Le Brusq also points to the training of the bank's sales force as an area of focus to be successful. "We have introduced a very rigorous and strict training program for every single platform to make sure our sales force is aware of the different risk profiles and the products that are appropriate for each profile," he says. "We have seen in a few months that the existing lack of training has been turned around and our sales force is much more motivated and have improved their skills."
According to Le Brusq, the idea behind this is to deliver a consistent message from Asia and to target the appropriate investor in terms of features, structuring, etc.
"The bottom line is that we believe that our business model is based on providing good ideas but we need to communicate and pitch those ideas effectively and optimise the way the message is delivered," he says. "One of the lessons the crisis brought up was the need to improve the training of the sales teams."
Another consequence of the crisis, says Le Brusq, was the loss of trust from investors, and the regulatory overhaul which although it is a cause of uncertainty it is "an external factor" brought in by the behaviour of some banks in the run up to the crisis.
"If the regulatory environment becomes something that is in the way of businesses this could have an impact on the level of involvement from the different players and could have a negative impact on investor choice," he says. "There are already some countries where it is more difficult to promote these products. I think regulation is still a big question mark for most players in the structured products market."
Natixis has stopped completely proprietary trading because of regulatory issues but also because the bank does not want to add any more volatility on the PNL.
"We have a mid-term objective and we don't want any disruption to that process," says Mehrez. "On the Mifid side we don't have any issues because our business meets all the requirements on transparency, disclosure, etc."
In a way, adds Mehrez, some of the regulatory provisions on capital, etc. could present an opportunity for the bank as it has made significant advances on its leverage ratio, and on its solvency capital ratio.
"This could provide us with an edge over our competitors," he says. "Our assets have increased by some billions compared with last year and that has opened up even more opportunities. We also have the responsibility of educating our clients on how to invest safely on equities. Insurance companies have decreased their exposure to this asset class and we believe that is wrong because the interest rates are very low, credit spreads are very low and the only way to achieve good yields is to go long on equities."
According to Mehrez, this is where structured products have a role to play because they can still offer exposure to equities without direct investing but that the challenge is to leverage the knowledge and bring new ideas to the discussion.

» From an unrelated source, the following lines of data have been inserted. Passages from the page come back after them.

DFT results

Task: estimate the ωB97M-V//ωB97X-D3(BJ) result for gaseous LaOF (name: fluorooxolanthanum) (remark: the ion may have a lower form).
Answer: La 6s share of the extra electron's orbital in the relaxed anion 59 %, La 5d share of the extra electron's orbital in the relaxed anion 6 %, share of the extra electron's orbital in the relaxed anion that lies outside the free atoms' occupied shells 34 % and root-mean-square radius of the extra electron's orbital in the relaxed anion 3.2 Å

Task: estimate the ωB97M-V//ωB97X-D3(BJ) result for gaseous La(SH)2 (name: bis(sulfanyl)lanthanum) (remark: a ground state's spin is unsure).
Answer: La 6s share of the extra electron's orbital in the relaxed anion 65 %, La 5d share of the extra electron's orbital in the relaxed anion 25 %, share of the extra electron's orbital in the relaxed anion that lies outside the free atoms' occupied shells 7 % and root-mean-square radius of the extra electron's orbital in the relaxed anion 2.7 Å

Q: What does r²SCAN+rVV10 give for Ru2O3(SO3) [P-1]?
A: The mean atomic volume is 12.1 A^3/atom.

Q: What does DFT-r2SCAN give for Ca3Sc [I-43m]?
A: The mean atomic volume is 37.8 A^3/atom.

Task: estimate the DFT-r2SCAN result for Pd8Si [I4/mmm].
Answer: mean atomic volume 14.5 A^3/atom

Q: What does r²SCAN+U give for MgVSiO4 [Imma]?
A: The mean atomic volume is 9.9 A^3/atom.

Task: estimate the DFT-r2SCAN result for Cu3(PO4)2 [P21/c].
Answer: mean atomic volume 10.5 A^3/atom
When Cu3(PO4)2 (P-1) is measured, the volume is 10.82 Å³/atom (diffraction).

Q: What does r²SCAN+rVV10 give for UReO6 [R-3]?
A: The mean atomic volume is 14.0 A^3/atom.

Task: estimate the DFT-r2SCAN result for BaGe2 [P-3m1].
Answer: mean atomic volume 27.9 A^3/atom
As measured, BaGe2 (I41/amd) has a volume of 27.76 Å³/atom (diffraction).

Task: estimate the DFT-r2SCAN result for Sr4TaV3O12 [Im-3m].
Answer: mean atomic volume 11.9 A^3/atom

Task: estimate the r²SCAN+U result for FePO4 [Cmcm].
Answer: mean atomic volume 10.8 A^3/atom
Experimentally, FePO4 (P3121) has a volume of 13.62 Å³/atom (173 K, diffraction).

Q: What does DFT-r2SCAN give for Mo2SiO5 [C2/m]?
A: The mean atomic volume is 12.0 A^3/atom.

Q: What does DFT-r2SCAN give for BaZr4Si2 [Cmcm]?
A: The mean atomic volume is 25.4 A^3/atom.

Task: estimate the DFT-r2SCAN result for Sr2SiO4 [I4/mmm].
Answer: mean atomic volume 12.0 A^3/atom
Calculated properties

Calculations on NbVFe2Sb2 [P-4m2] with HSEsol+SOC (remark: doubtful: it includes the strain energy of another functional's geometry) yield a mixing energy relative to NbFeSb and VFeSb in the F-43m structure of 15.68 meV/atom.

Computed values

ZrTi5 (P-6m2) by DFT-PBEsol => lattice parameter a 2.941 Å, cell parameter along the c axis 14.11 Å, D_calc 5.192 g/cm³, average nearest-neighbour interatomic distance 2.835 Å, shortest Zr–neighbor distance in the first coordination shell 2.941 Å, maximum distance from Zr to its first-shell neighbors 3.059 Å
gamma-magnesium dihydride, -1% (001) biaxial strain by DFT-PBEsol => electron effective mass m* 0.52 m₀
Pb3ZrTi2O9 (P4mm), +2.25% biaxial strain in the (001) plane by B3LYP => computed Eg (direct) 3.943 eV
PbHgS2 (P3m1) by PET-OMat-S (machine-learned potential) => elastic tensor component C11 49.20 GPa, elastic tensor component C12 29.05 GPa, elastic tensor component C13 26.62 GPa, elastic tensor component C33 45.78 GPa, elastic tensor component C44 -7.45 GPa
In3NPAs (P3m1) by PET-MAD-S 1.6 (machine-learned potential) => elastic tensor component C44 25.76 GPa, Hill-averaged Poisson ratio 0.320, estimated Vickers hardness (empirical correlation) 4.621 GPa, polycrystalline P-wave velocity 4.539 km/s, transverse acoustic velocity vT in polycrystalline form 2.335 km/s, Debye temperature derived from elastic moduli 274.1 K
ordered W0.5Mo0.5Te2, freestanding sheet by PBE0@PBE => electron affinity 3.1 eV
Ge2Bi2S5, sheet by TPSS => computed Eg (direct) 0.889 eV
SnSi6C7 (I-4m2) by DFT-PBE => formation energy -0.1 eV per atom
1T-titanium(IV) selenide (P-3m1) by rev-vdW-DF2 => elastic tensor component C13 15.84 GPa, elastic tensor component C33 48.95 GPa, elastic tensor component C44 17.98 GPa; vs lab value: C33 = 39 GPa, C44 = 14.3 GPa
ordered Si0.5Ge0.5 (P6_3/mmc) by DFT (LDA) => mean atomic volume 18 Å3/atom
Na4ReN2S (P4/mmm) by DFT-PBEsol => formation energy -0.4 eV per atom
In2Ga3AlN6 (Pm), -0.75% biaxial strain in the (001) plane by GFN1-xTB (tight binding) => mean atomic volume 14 Å3/atom
CoNi3Si4 (Pm), +1.5% [100]/[010] shear strain by GFN1-xTB (tight binding) => ΔE vs. the undeformed cell 0.531 meV atom⁻¹, shearing stress 0.850 GPa
TiTaSi4 (P2_1/m), +1% (001) biaxial strain by PET-OMAD-S (machine-learned potential) => ΔE vs. the undeformed cell 1.947 meV atom⁻¹, ⟨σ∥⟩ (tension positive) 2.180 GPa
gold by DFT-PBEsol => DOS near EF (about ±0.2 eV) 0.283 states/eV per atom, average band velocity magnitude at EF 13.39 10⁵ m/s
HfTa2Ge6 (C222), -1% (100) biaxial strain by DFT-r2SCAN => mean atomic volume 16 Å3/atom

Calculated properties

LAK on r²SCAN geometries gives an O atom (bonded to 1 In, 1 Ga and 1 Zn at 1.85 to 2.11 Å) in low-density a-InGaZnO4 (ρ = 5.24 g/cm³) (defect-free, quenched sample 2) (remark: such values missed their lab check; a learned potential made the glass) a nuclear quadrupole coupling constant C_Q of ¹⁷O of 6.18 MHz.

"In my view those with good financial engineering capabilities will have a lot to say in this market going forward as they will be able to address some of the market issues and still provide quality solutions," says Mehrez.
In the idea generation process, Le Brusq, sees proprietary indices as a driver of future sales and a result of the industry evolving to cater for different audiences and risk profiles.
"This is a good example of the convergence of the structured products industry with the asset management industry," he says. "We would not offer prop indices to retail clients but institutional clients have other needs and they use other wrappers. We believe that innovation rather than coming from one of those elements will come from the combination of those elements."
On the back of these developments, says Le Brusq, Natixis is building a diverse set of capabilities to deliver on each front and add value to each type of investor.
"Clients are interested in returns and we need to be able to meet that need," he says. "The current environment has brought back the need for structured products at many levels but there are issues such as the cost of providing capital protection. However, investors now understand that to get the coupons they are after they will have to give some of the protection."